Thursday, November 10, 2011

Policy change ‘singles out’ tobacco users

Tobacco-free policy a national ‘growing trend’ on campuses

By Courtney Donlin, News Editor

Cheers and jeers welcomed the ban against tobacco on Pacific Lutheran’s campus.

PLU’s Office of the President released a statement to the campus Nov. 3 announcing the transition into a tobacco-free campus, scheduled to begin Feb. 8, 2012. The ban will not be enforced entirely until June 1, 2012. The statement described spring semester’s initial ban as voluntary.

ASPLU Senator and Representative for the Tobacco-Free Task Force Committee sophomore Ian Kinder-Pyle said ASPLU had not been contacted about a potential smoking ban since the 2010-2011 academic year, when nursing students approached the student organization.

“The resolution they gave to us didn’t get a sponsorship,” Kinder-Pyle said. “We passed a resolution supporting Washington state law instead.”

A copy of the resolution, titled “In Support of Making PLU Smoke-Free,” was included in the Oct. 14 issue of the Mast. The resolution read, “ASPLU will encourage its members to support the smoke free campus policy change,” and “ASPLU will urge the responsible party to put this policy into action.”

Around mid-October, Kinder-Pyle became the ASPLU representative to the new ban.

“We were not informed of the ban or the forthcoming policy,” Kinder-Pyle said. “They just asked for a representative.”

Kinder-Pyle, who emphasized ASPLU’s mission to represent student opinion, said he has heard opinions from both sides of the debate from friends and classmates. However, none of these opinions came before the ban was put in motion, and so cannot be considered represented by the ban.

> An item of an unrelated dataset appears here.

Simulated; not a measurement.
{"formula": "Mg4RuIrSi2", "space_group": "P-6m2", "property": "optical response and colour of a metal", "method": {"name": "r²SCAN", "program": "dft", "known_error": "In our tests on 21 metals, its reflectance near 633 nm missed the measured one by 4 percentage points in the median, but by 19 to 28 in copper, TiN and AuAl₂, and in an earlier test by 38 in VN."}, "notes": ["The spectrum is that of independent particles, without local fields or spin–orbit coupling. The free electrons' damping isn't calculated, but taken as 0.1 eV. The transitions between bands are smeared by 0.1 eV, and their lifetimes, which would smooth peaks and dips, are left out.", "A reflectance is a flat surface's at normal incidence, and the colour is that of its mirror reflection in daylight. They and ε are means over polarisations. The film is free-standing and has that mean ε, and the sunlight is AM1.5G. The sphere is far smaller than the wavelength, and a value for a range is a mean over photon energy. The dip is the lowest clear local minimum from 390 to 750 nm, and its place is only rough.", "The lowest plasmon is taken as the first energy at which ε₁ rises through zero with an ε₂ under 2, or under 5 if that zero is sharp. The strongest peak of energy loss can lie far higher. Over 8 eV ε₁ often grazes zero, so the plasmon can be many eV wide, and another zero could have counted. Its energy hasn't been tested against measurement."], "structure": {"cell": {"a": 4.144, "c": 9.018}, "sites": [["Mg", "2g", 0, 0, 0.3343], ["Mg", "2h", "1/3", "2/3", 0.1665], ["Ru", "1a", 0, 0, 0], ["Ir", "1d", "1/3", "2/3", 0.5], ["Si", "1e", "2/3", "1/3", 0], ["Si", "1f", "2/3", "1/3", 0.5]], "relaxed_in": "r²SCAN", "starting_structure": "a calculated one from the Open Quantum Materials Database"}, "values": {"unscreened_plasma_energy_of_free_electrons_eV": 5.31, "least_unscreened_plasma_energy_over_polarisations_eV": 1.9, "polarisation_of_plasmon_and_onset": "across c", "lowest_plasmon_eV": 16.99, "interband_onset_eV": null, "reflectance_percent": {"450 nm": 51, "550 nm": 49, "633 nm": 47, "650 nm": 50}, "permittivity_at_633_nm": {"ε1": 1.3, "ε2": 11}, "dip_in_reflectance": {"wavelength_nm": 620, "reflectance_percent": 46}, "interband_ε2": {"0.5 eV": 5.0, "0.75 eV": 12, "1 eV": 6.0, "1.25 eV": 10, "1.5 eV": 17, "2 eV": 11, "3 eV": 9.1, "5 eV": 9.4}, "colour_CIELAB": {"L*": 76, "a*": -2, "b*": -2, "C*": 3}, "sunlight_absorbed_by_an_opaque_piece_percent": 48, "daylight_through_a_10_nm_film_percent": 34, "width_of_hyperbolic_range_eV": 0.14, "absorption_of_a_small_sphere_in_water_um2_per_um3": {"400 to 700 nm": 16, "700 to 1350 nm": 4.8}, "mean_interband_ε2_from_800_to_2500_nm": 10}, "ground_state": {"method": "r²SCAN", "program": "dft", "energy_above_hull_meV_per_atom": 24, "magnetic_order": "none"}, "notes_on_the_results": {"notes": ["The free electrons' plasma energy is 5.31 eV (6.4 across c and 1.9 along c). The plasmon is given for light polarised across c, where the crystal conducts best. That polarisation's ε₁ first rises through zero at 1.22 eV, but with an ε₂ of 14 that is too damped to count as a plasmon. The lowest zero that is sharp, or has little loss, is the plasmon at 16.99 eV.", "Up to 8 eV, the mean ε₂ of the transitions between bands has local peaks of 12 at 0.8 eV, 18 at 1.6 eV, 13 at 2.2 eV and 10 at 4.2 eV. For light polarised across c, the ε₂ of the transitions between bands is already over 1 at 0.3 eV, the lowest energy that is looked at, so no onset is given. A clear window, in which it stays under 1 just above the plasmon, is looked for only where the plasmon lies under 5 eV.", "At 633 nm, by axis, ε is −4.1 + 14i across c and 12 + 4.0i along c. Depending on the polarisation, it reflects 55% across c and 32% along c, a contrast of 22 points by the unrounded values.", "Between 0.5 and 5 eV, a small sphere of it in water absorbs with its most prominent peak at 3.35 eV, where its cross-section for each volume is 44 μm² per μm³ and ε is −1.7 + 5.6i for the polarisation that absorbs most. The sphere's plasmon needs ε₁ near −3.5 and a small ε₂.", "From 0.97 eV to 1.11 eV the crystal is hyperbolic: ε₁ is negative for one polarisation and positive for another, and in both larger in size than ε₂. The loss matters least at 1.02 eV, where ε is −20 + 11i across c and 4.3 + 2.2i along c. Its lower end is set by the positive ε₁, and just beyond it ε is 3.1 + 3.4i along c. Its upper end is set by the negative ε₁, and just beyond it ε is −9.2 + 10i across c."]}, "run_times": {"this_property": ["r²SCAN single point with independent-particle optics (8 atoms, 605 k-points, 93 bands, k·p interpolation between the k-points): 63 s on 4 vCPUs (AMD EPYC)."]}}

ASPLU Senator junior Ian Metz said he felt “as though student opinion was ignored in this case.”

“I feel as though tobacco users are being singled out,” Metz said.

Juniors Ryan Grant and Kyle Burbridge said students were under-represented in the new ban.

“I’m not thrilled to see a top-down decision from a president who won’t see the ramifications of it,” Burbridge said.

Vice President of Finance and Operations Sheri Tonn said policy changes regarding tobacco use on campus are “a growing trend throughout the country.” According to the statement, more than 500 colleges in the U.S. have recently adopted tobacco- or smoke-free policies.

Around 50 people attended the Tobacco-Free Task Force Committee’s forum Wednesday evening. Participants both booed and cheered during the discussion.

Director of Residential Life Tom Huelsbeck, who is part of the Tobacco-Free Task Force Committee, acknowledged the difficulty behind the transition to a tobacco-free campus.

“We realize that this is a big cultural shift here, and that it’s happening mid-year,” Huelsbeck said.

Enforcement also appears to be a difficult topic. When asked about enforcement by a participant Huelsbeck responded, “That’s a really good question.” Tonn said tobacco “won’t be banned from purses.”

Lifestyle choice was also a factor for students opposed to the policy change.

“PLU may be progressive, in a way, to take away something that could potentially harm us,” Grant said, “but wouldn’t it be more progressive to give us a choice?”

Metz echoed Grant’s opinion.

“I see it as a threat to lifestyle choices,” Metz said.